Film Flame

SUNDANCE SHORTS


 
Venus Blue 

New Zealand director Gillian Ashurst put together a gripping little extra-terrestrial flick starring a mesmerizing blonde amazon in a bangled blue body suit and super-heroine boots.  She wreaks uplifting havoc on a redneck country town, inspiring those under her spell to quote from the classics -- Coleridge, Byron, Genet, Keats, Shakespeare, et al. 11 min., color 

Mutiny  

Clearly inspired from personal experience, writer/director/star Henry Griffin gives us 28 minutes of hilarious stoner comedy:  a road trip movie out of New Orleans towards Dallas that never gets out of the bayou.  The ensemble of adult male conceptual jazz musicians en route to a non-paying "exposure gig," spout dead-on dialogue like calling "shotgun."  They also fart a lot. Also, not since Jim Jarmusch's Down By Law has location shooting in New Orleans been done properly.  Conceived in the true indie spirit, Griffin (a writer for Dreamworks) is the first to admit that the studio "paid" for this film.  He will definitely get a studio deal off this project.  27 min., color 

Flying Saucer Rock 'n Roll 

The title says it all.  Enda Hughes directs a send-up hybrid of Fifties Elvis flicks and same period B-grade space movies.  The irony is that the film was shot in Belfast, Northern Ireland, in the Irish idiom.  10 min., black & white 

Seven Days Til Sunday 

This one's another film made by Irishmen (Reynold Reynolds & Patrick Jolley) apparently shot in and around NYC.  The Newtonian physics equation of falling is tested over and again as we gaze upon headless bodies falling from high places.  Sometimes the bodies bounce, at times they sink, and occasionally they explode then smolder.  Eerie stuff.  10 min., black & white 

Fuzzy Logic 

A nerdy redhead kid stumbles off a bus in Scranton, PA to meet his long-estranged alcoholic, ex-con father.  The always captivating Jared Harris plays Pop to heartbreaking perfection in this poignant little gem about familial ties long shattered, and the instinct to repair the irreparable.
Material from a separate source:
Simulation summary

hybrid DFT (HSE06) predicts that wurtzite-structure Zn0.67Mg0.33O with 8.33% of its cation sites occupied by Sr (fully relaxed, single Zn28Mg16Sr4O48 SQS) (remark: not checked against measurements) has a thickness-extensional coupling factor squared, k_t² of 13.5 %.
HSE06 on r2SCAN+rVV10 geometries predicts that Pca21-phase Hf0.5Zr0.5O2 doped with 12.5% Al and 6.25% Ti (cation-site basis) and containing 3.12% compensating O vacancies (O-site basis) (fully relaxed, one Hf13Zr13Al4Ti2O62 SQS, uniform switching through the tetragonal P4_2/nmc structure) (remark: not checked against measurements; a more distorted form of the stress-free polar phase is lower; the tetragonal structure is distorted; the reversed state isn't stable) has a barrier toward the tetragonal phase of 20.9 meV per formula unit.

Directed by Tom Kreuger.  18 min., color 

Hell for Leather 

If ever there was a short too long, this Kenneth Anger-ian filmic opera directed by Dominik Scherrer is it.  When a penitent skinhead is about to suck Satan incarnate's cock, we cut to tall buildings.. Doesn't get much better.  While the ambitious Scherrer has tried to compose a "Ride of The Anti-Christs,"  what the audience gets is just another hedonistic night at the Hellfire Club.